* [Task details]
Please answer these questions from the excerpt on mystery shop reports below.
1. What vocabulary level was the limit under one MSC's definition of a "well-written narrative"?
2. What kind of shoppers do schedulers and editors like working with?
3. Who is said to be the final audience for the written narrative blocks?
(Beginning of Excerpt provided)
Based in MD, near DC
Shopping from the Carolinas to New York
Have video cam; will travel

Poor customer service? Don't get mad; get video.
Over time you will intuitively understand what each MSC is looking for with their various clients. Such experience does make the reporting go much faster. You obviously express yourself with clarity so it becomes a process of 'learning through mistakes' to be on target next time with volume. Different MSCs do want different degrees of detail. Wanting 'five sentences' versus giving you 500 characters flags the clarity or conciseness desired. Keep in mind the client is reading for information, not literary pleasure.
@Flash wrote:

Over time you will intuitively understand what each MSC is looking for with their various clients.

Indeed, I learned that one MSC's definition of a "well-written narrative fully describing of each detail of the shop," meant one paragraph of not more than five sentences, no employment of words beyond a fifth grade vocabulary, and absolutely no use of semi-colons, colons, hyphens, or dashes while avoiding the use of commas, if at all possible. Such makes one wonder what, if any, value the client receives from the shop.
yes, I obviously wrongly assumed the client would prefer as much information as possible squeezed into the allowed text. Clearly not. Besides what qualification do these assessors have to judge punctuation etc.
When I was an editor there was a guide sheet as to how that particular MSC wanted punctuation. I personally disagreed with some of their requirements based on the writing style guides I was required to follow in college, but the MSC makes the calls as they pay the bills and keep their clients happy.
Which makes it very hard to know what they want. Guess I shouldn't worry about it.
Don't like getting things wrong, but of you don't know the rules before hand that's kinda hard.

Edited 1 time(s). Last edit at 05/16/2021 08:18PM by Kph100.
Time to take a deep breath and realize that if the editor/QC person needs a detail, they will ask for it. They realize that the guidelines do not really tell you WHICH details they most need.

Based in MD, near DC
Shopping from the Carolinas to New York
Have video cam; will travel

Poor customer service? Don't get mad; get video.
I agree you need to take a deep breath. Schedulers and editors like working with shoppers who respond pleasantly to suggestions and get the job done in a timely, complete manner. Every person in this business is human and I have yet to meet a perfect person--even when I chat with the mirror. Very few instructions are written by professional writers and they are not completely changed when the client wants something else. Know what you are to observe and always try to observe more than that in case you need it. Report only that which is asked about unless you observe something that could be life threatening to you or others. Do what you can but don't make yourself crazy. This is not rocket science.
Yeah basically trying to do a job well, seems over the top. Not the mindset in my 30 year previous career.
The final audience for your written narrative blocks will be some overworked District Manager type, who most likely sees dozens of mystery shop reports weekly. They will not be interested in the most minute details of each interaction.

Your best bet is to make sure that you've addressed each Y/N bullet point above concisely and clearly (I try to sandwich two or three of the bullet points into each sentence), and then to note anything truly exceptional that occurred. Beyond that, it's just TL;DR (Too Long; Didn't Read) and a PITA (Pain In The A$$) for the management.

Edited 1 time(s). Last edit at 05/19/2021 08:26PM by ColoKate63.
(End of Excerpt provided)
(Beginning of Data provided)
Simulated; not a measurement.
{"formula": "GaAs", "space_group": "F-43m", "property": "a dopant's or impurity's charge states, levels and formation energy", "of": {"defect": "Pt on Ga's site"}, "series": ["Guests on Ga's site in GaAs (F-43m)", "Pt on Ga's site in different crystals"], "results": {"r²SCAN": {"method": {"name": "r²SCAN supercell at one k-point, searched from several starting structures in PBEsol, corrected for its size, and set against HSE06's band edges, with the energies of the states that are stable or nearly so from a larger supercell of 128 atoms at four k-points", "program": "VASP 6.6.1 for the supercells and the alignment of the band edges, and our DFT code for the host's permittivities, gap in HSE06 and competing phases, with our own scripts for the search, the relaxations and the size correction", "known_error": "As it's run here, against 33 measured levels of 4d and 5d metals on a site (21 in Si or Ge), this method was 0.18 eV off on average, or 14% of the gap (35% at worst), and mostly too high, where guessing mid-gap is 26% off. Any that it didn't find in the gap (5) count as at its edge. That passed our mark. The tests of the method as it's run here weren't blind: the calculation, and our rules for which values count, were refined after results on those cases had been seen, though nothing was fitted to them. Formation energies were checked only for 8 interstitial 3d metals in Si, and were 0.43 eV (16%) from measured ones on average, and mostly too low.", "formation_energies": "They are VASP's, all raised by 0.02 eV, which is our DFT code's difference from it on single points at a charge of 0, each with its own elements. That is because VASP's PAW files here are lighter."}, "values": {"host_band_gap_in_HSE06_eV": 1.36, "stable_charges": [1, 0, -1, -2], "further_charges_may_be_stable": true, "transition_levels": [{"charges": "+1/0", "above_valence_band_eV": null, "below_conduction_band_eV": null}, {"charges": "0/-1", "above_valence_band_eV": 0.76, "below_conduction_band_eV": 0.6}, {"charges": "-1/-2", "above_valence_band_eV": 1.18, "below_conduction_band_eV": 0.18}], "formation_energy_with_fermi_level_at_valence_band_top_eV": {"+1": null, "0": 2.35, "-1": 3.11, "-2": 4.29, "-3": 6.22}, "formation_energy_with_fermi_level_in_mid_gap_eV": 2.35, "growth_for_these_energies": {"favours_the_defect": "most", "chemical_potentials_from_elements_at_0_K_eV": {"Pt": -0.94, "Ga": -0.48}, "in_equilibrium_with": ["solid PtAs₂ from the Materials Project", "solid PtGa from Alexandria"]}, "unpaired_electrons": {"+1": 0, "0": 1, "-1": null, "-2": 1}, "capture_of_a_carrier": {"check_of_the_relaxation_energy": {"method": "r²SCAN in VASP, on its own structures, corrected for each cell's size", "in_the_first_supercell_at_one_k_point_eV": 0.14, "in_128_atoms_with_four_k_points_eV": 0.08, "note": "With those four the defect's level is a partly filled band, which can hide a real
(End of Data provided)
* [Reply]
1. Fifth grade.
2. Those who respond pleasantly to suggestions and get the job done in a timely, complete manner.
3. An overworked District Manager type, who most likely sees dozens of mystery shop reports weekly.